For years now, Justice Souter had come to be seen as a reliable vote on the side of the court's liberal justices and despite being acknowledged as a keen intellect, his tenure on the court will likely be seen as unexceptional. Unlike a Scalia, he was not an icon for any particularly staunch philosophical view of constitutional interpretation. He did not occupy a pragmatic (sometimes indecipherable) middle in the way of Kennedy which makes him the obsessive focus of court watchers in every close case. And unlike Justice Brennan (whom he replaced) he was not a coalition builder with any penchant for shaping close opinions that could garner a majority for his preferred outcomes. Instead, Justice Souter will most likely be remembered as an independent-minded elder Bush appointee who upset Republican expectations of a reliable conservative vote for Scalia and surprisingly reaffirmed the constitutionality of the court's previous abortion decisions in Planned Parenthood v. Casey (1992).
An excerpt:
This pattern gave rise to a widespread view of Justice Souter as a misfit or a loner, not quite in touch with modern life.
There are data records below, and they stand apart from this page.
First-principles data

Task: estimate the r2SCAN with spin–orbit coupling result for hole-type charge carriers in LaCuW2O8 (lanthanum copper tungsten oxide) in P-1 (remark: The undoped crystal's own electrons and holes change the coefficient by 10 μV/K or more up to 10¹⁸ per cm³ at 900 K, and the second set's often at heavier doping and lower temperature too. Those values hang on the gap, and on giving electrons and holes the same relaxation time. r2SCAN usually makes a gap too narrow. HSE06 gives these bands a gap of 2.64 eV).
Answer: thermoelectric power (TEP) at room temperature with doping of 1e+18 per cubic centimetre 695 μV/K, thermoelectric power (TEP) at room temperature with doping of 1e+19 per cubic centimetre 497 μV/K, thermoelectric power (TEP) at room temperature with doping of 1e+20 per cubic centimetre 299 μV/K and thermoelectric power (TEP) at room temperature with doping of 1e+21 per cubic centimetre 107 μV/K

Q: What does r2SCAN+rVV10 give for InAl2Sb3 in Cc?
A: The highest lattice vibrational frequency is 327 cm⁻¹, the highest Γ-point LO phonon wavenumber is 325 cm⁻¹, the average phonon frequency ⟨ω⟩ is 172 cm⁻¹, the Debye temperature ΘD based on the mean phonon frequency ⟨ω⟩ is 330 K, the largest phonon band gap is 106 cm⁻¹ and the phonon zero-point energy EZP is 32.0 meV per atom.

Task: estimate the DFT-r2SCAN result for CoPdP in P4/nmm.
Answer: per-axis rms displacement of Co atoms from equilibrium at 298 K 0.064 angstrom, per-axis rms displacement of Pd atoms from equilibrium at 298 K 0.090 angstrom and per-axis rms displacement of P atoms from equilibrium at 298 K 0.067 angstrom

Task: estimate the r2SCAN+U result for MgNi4O8 in R-3m (at 600 K).
Answer: κ-weighted median phonon group velocity for transport along the least conductive direction 2.3 km s⁻¹ and median relaxation time τ of the heat carriers in the most thermally resistive direction 11 ps

Task: estimate the DFT-r2SCAN result for HgB4O7 in Pmn21 (remark: signs depend on the cell's orientation).
Answer: electronic term of the EO tensor element r13 1.19 pm/V, electronic term of the EO tensor element r23 1.69 pm/V, electronic term of the EO tensor element r33 -1.26 pm/V, electronic term of the EO tensor element r42 1.71 pm/V and electronic term of the EO tensor element r51 1.18 pm/V

Q: What does DFT-r2SCAN give for SrHBr in P4/nmm (at T = 300 K)?
A: The cubic anharmonic force as a percentage of the harmonic force at classical thermal displacements is 19, the Γ_4ph as a percentage of Γ_total for heat-carrying phonons is 22 and the wave-like tunneling share of κL in percent is 3.

Measurements on LiH (Fm-3m) find a static permittivity of 12.9 (298 K, lithium-7 isotope).
Task: estimate the DFT-r2SCAN result for NaCl-type LiH.
Answer: static k value 13.4

Q: What does HSE06 with spin–orbit coupling give for electron transport in Li2PtH6 (lithium platinum hydride) in Fm-3m?
A: The (PF/τ)_max (300 K) is 8.3 ×10¹⁰ W/(m K² s), the (PF/τ)_max (600 K) is 23 ×10¹⁰ W/(m K² s) and the (PF/τ)_max (900 K) is 42 ×10¹⁰ W/(m K² s).

Experimentally, NaAlSiO4 (nepheline, P63) has a static permittivity of 6.2 (at 50 Hz).
Q: What does DFT-r2SCAN give for NaAlSiO4 in P213 (remark: has imaginary modes)?
A: The static k value is 6.3.

Q: What does r2SCAN+rVV10 give for AuSO4 in P-1?
A: The constant-volume specific heat capacity at 298 K is 0.338 J/g·K.

Q: What does r2SCAN with spin–orbit coupling give for electron transport in MgAl2O4 spinel in Fd-3m?
A: The (PF/τ)_max (300 K) is 2.6 ×10¹⁰ W/(m K² s), the (PF/τ)_max (600 K) is 7.2 ×10¹⁰ W/(m K² s) and the (PF/τ)_max (900 K) is 13 ×10¹⁰ W/(m K² s).

Q: What does DFT-r2SCAN give for the Ho-Au-In compound HoAuIn in P-62m?
A: The Tc (μ* = 0.10, no 4f moments) is 0.00 K and the Tc (μ* = 0.16, no 4f moments) is 0.00 K.

Q: What does r2SCAN+U give for CaV2O4 in P21/c (remark: without LO-TO splitting)?
A: The highest optical phonon frequency at Γ is 680 cm⁻¹.

Q: What does r2SCAN+U give for Y2MoO5 in Pnma?
A: The constant-volume specific heat capacity at 298 K is 0.438 J/g·K.

Q: What does r2SCAN with spin–orbit coupling give for Cu2HgGeTe2S2 in Fmm2 (remark: The undoped crystal's own electrons and holes change the coefficient by 10 μV/K or more up to 10²⁰ per cm³ at 300 K, up to 10²⁰ at 600 K and up to 10²¹ at 900 K, and the second set's often at heavier doping and lower temperature too. Those values, of which some even have their sign reversed, hang on the overlap, and on giving electrons and holes the same relaxation time. r2SCAN can close a real gap. HSE06 gives these bands a gap of 0.40 eV)?
A: The thermopower S (undoped, a direction, 300 K) is 31 μV/K, the thermopower S (undoped, a direction, 600 K) is 40 μV/K, the thermopower S (undoped, a direction, 900 K) is 30 μV/K, the b-axis Seebeck coefficient αb (undoped, T = 300 K) is -67 μV/K, the b-axis Seebeck coefficient αb (undoped, T = 600 K) is -86 μV/K and the b-axis Seebeck coefficient αb (undoped, T = 900 K) is -88 μV/K.

Q: What does DFT-r2SCAN give for Cu2FeSiSe4 in I-42m (at T = 300 K)?
A: The cubic anharmonic force as a percentage of the harmonic force at classical thermal displacements is 21, the Γ_4ph as a percentage of Γ_total for heat-carrying phonons is 14 and the wave-like tunneling share of κL in percent is 2.

Task: estimate the r2SCAN with spin–orbit coupling result for electron transport in Zn3(AsO4)2 in P21/c.
Answer: thermoelectric power (TEP) at 900 K with doping of 1e+18 per cubic centimetre -505 μV/K, thermoelectric power (TEP) at 900 K with doping of 1e+19 per cubic centimetre -309 μV/K and thermoelectric power (TEP) at 900 K with doping of 1e+20 per cubic centimetre -134 μV/K

Task: estimate the r2SCAN with spin–orbit coupling result for Cd3ZnO4 in Cmmm (remark: The undoped crystal's own electrons and holes change the coefficient by 10 μV/K or more up to 10¹⁹ per cm³ at 300 K, up to 10²⁰ at 600 K and up to 10²⁰ at 900 K, and the second set's often at heavier doping and lower temperature too. Those values, of which some even have their sign reversed, hang on the gap, and on giving electrons and holes the same relaxation time. r2SCAN usually makes a gap too narrow. HSE06 gives these bands a gap of 0.92 eV).
Answer: undoped conductivity σ along lattice vector a divided by scattering time τ at room temperature 0.25 ×10¹⁸ per Ω m s, undoped conductivity σ along lattice vector a divided by scattering time τ at 600 K 1.8 ×10¹⁸ per Ω m s, undoped conductivity σ along lattice vector a divided by scattering time τ at 900 K 4.5 ×10¹⁸ per Ω m s, undoped electrical conductivity over relaxation time along the b axis at room temperature 0.31 ×10¹⁸ per Ω m s, undoped electrical conductivity over relaxation time along the b axis at 600 K 2.1 ×10¹⁸ per Ω m s and undoped electrical conductivity over relaxation time along the b axis at 900 K 5.1 ×10¹⁸ per Ω m s

Q: What does DFT-r2SCAN give for ε-ZrH2?
A: The ωp is 3.7 eV, the r.m.s. band velocity at the Fermi level is 0.53 ×10⁶ m/s, the electronic density of states N(EF) for both spin directions is 0.18 per eV per atom, the λe-ph is 0.22, the λtr is 0.23 and the phonon energy ħω where cumulative λtr(ω) reaches λtr/2 is 18 meV.

Task: estimate the DFT-r2SCAN result for ZnSc2GeO6 in R3 (at T = 300 K).
Answer: lattice component of thermal conductivity (κl) 5.8 W/mK, κ_lat without phonon-isotope scattering 5.8 W/mK, κ_lat (grain size 100 nm) 3.8 W/mK, lattice thermal diffusivity αL 2.0 mm²/s, isochoric volumetric heat capacity 2.90 MJ/(m³ K) and anharmonic phonon line width in % of frequency (heat-capacity-weighted average) 2.3

Task: estimate the r2SCAN+rVV10 result for BaAu2GeSe4 in I222.
Answer: volume 27.5 Å^3/atom

Q: What does r2SCAN with spin–orbit coupling give for hole-type charge carriers in Mg2Nb2O7 (magnesium niobium oxide) in C2/m?
A: The thermoelectric power (TEP) at 600 K with doping of 1e+18 per cubic centimetre is 701 μV/K, the thermoelectric power (TEP) at 600 K with doping of 1e+19 per cubic centimetre is 503 μV/K, the thermoelectric power (TEP) at 600 K with doping of 1e+20 per cubic centimetre is 310 μV/K and the thermoelectric power (TEP) at 600 K with doping of 1e+21 per cubic centimetre is 143 μV/K.

Q: What does DFT-r2SCAN give for LaMgAuP2 (lanthanum magnesium gold phosphide) in P3m1?
A: The volume is 21.8 Å^3/atom.

Q: What does DFT-r2SCAN give for ScNbO4 (scandium niobium oxide) in Pnc2 (at T = 300 K)?
A: The wavenumber below which modes carry 50% of the heat in a polycrystal with 100 nm grains is 101 cm⁻¹ and the wavenumber below which modes carry 90% of the heat in a polycrystal with 100 nm grains is 276 cm⁻¹.

Task: estimate the HSE06 with spin–orbit coupling result for hole-type charge carriers in ordered Mg0.5Zn0.5Te in Pmn21.
Answer: thermoelectric power (TEP) at room temperature with doping of 1e+18 per cubic centimetre 484 μV/K, thermoelectric power (TEP) at room temperature with doping of 1e+19 per cubic centimetre 293 μV/K, thermoelectric power (TEP) at room temperature with doping of 1e+20 per cubic centimetre 129 μV/K and thermoelectric power (TEP) at room temperature with doping of 1e+21 per cubic centimetre 33 μV/K

Q: What does DFT-r2SCAN give for Ga2TiO5 (gallium titanium oxide) in C2/c?
A: The heat of formation is -2.49 eV atom⁻¹.

Q: What does r2SCAN with spin–orbit coupling give for hole-type charge carriers in CaBi3O6 (calcium bismuth oxide) in R-3 (remark: The undoped crystal's own electrons and holes change the coefficient by 10 μV/K or more up to 10²¹ per cm³ at 300 K, up to 10²¹ at 600 K and up to 10²¹ at 900 K, and the second set's often at heavier doping and lower temperature too. Those values hang on the overlap, and on giving electrons and holes the same relaxation time. r2SCAN can close a real gap. HSE06 gives these bands no gap)?
A: The thermoelectric power (TEP) at 600 K with doping of 1e+18 per cubic centimetre is 16 μV/K, the thermoelectric power (TEP) at 600 K with doping of 1e+19 per cubic centimetre is 16 μV/K, the thermoelectric power (TEP) at 600 K with doping of 1e+20 per cubic centimetre is 15 μV/K and the thermoelectric power (TEP) at 600 K with doping of 1e+21 per cubic centimetre is 3 μV/K.

Task: estimate the r2SCAN with spin–orbit coupling result for Ga2Te5 in Cc (remark: The undoped crystal's own electrons and holes change the coefficient by 10 μV/K or more up to 10¹⁹ per cm³ at 900 K, and the second set's often at heavier doping and lower temperature too. Those values hang on the gap, and on giving electrons and holes the same relaxation time. r2SCAN usually makes a gap too narrow. HSE06 gives these bands a gap of 1.11 eV).
Answer: intrinsic Seebeck coefficient along the direction of highest electrical conductivity at 600 K -317 μV/K, intrinsic Seebeck coefficient along the direction of highest electrical conductivity at 900 K -226 μV/K, thermoelectric power of the undoped crystal along its second-best conducting axis at 600 K 180 μV/K, thermoelectric power of the undoped crystal along its second-best conducting axis at 900 K 159 μV/K, intrinsic thermopower along the third most conductive direction at 600 K 232 μV/K and intrinsic thermopower along the third most conductive direction at 900 K 158 μV/K

Q: What does r2SCAN+U give for Li2FeSiO4 in Pmn21 (at T = 600 K)?
A: The frequency at which the normalised accumulated lattice thermal conductivity reaches 50% is 71 cm⁻¹ and the frequency at which the normalised accumulated lattice thermal conductivity reaches 90% is 207 cm⁻¹.

Task: estimate the HSE06 with spin–orbit coupling result for electrons in NH6PO4 in I-42d.
Answer: thermoelectric power (TEP) at 600 K with doping of 1e+18 per cubic centimetre -499 μV/K, thermoelectric power (TEP) at 600 K with doping of 1e+19 per cubic centimetre -303 μV/K and thermoelectric power (TEP) at 600 K with doping of 1e+20 per cubic centimetre -127 μV/K

Task: estimate the HSE06 with spin–orbit coupling result for electron transport in ordered Mg0.4Cd0.6Se in I-4m2.
Answer: thermoelectric power (TEP) at 900 K with doping of 1e+18 per cubic centimetre -405 μV/K, thermoelectric power (TEP) at 900 K with doping of 1e+19 per cubic centimetre -216 μV/K and thermoelectric power (TEP) at 900 K with doping of 1e+20 per cubic centimetre -72 μV/K

Task: estimate the DFT-r2SCAN result for ZnSnP2 (zinc tin phosphide) in P-4m2.
Answer: average vibrational frequency of the zinc atoms 150 cm⁻¹, average vibrational frequency of the tin atoms 138 cm⁻¹ and average vibrational frequency of the phosphorus atoms 296 cm⁻¹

But to focus on his eccentricities — his daily lunch of yogurt and an apple, core and all; the absence of a computer in his personal office — is to miss the essence of a man who in fact is perfectly suited to his job, just not to its trappings. His polite but persistent questioning of lawyers who appear before the court displays his meticulous preparation and his mastery of the case at hand and the cases relevant to it. Far from being out of touch with the modern world, he has simply refused to surrender to it control over aspects of his own life that give him deep contentment: hiking, sailing, time with old friends, reading history.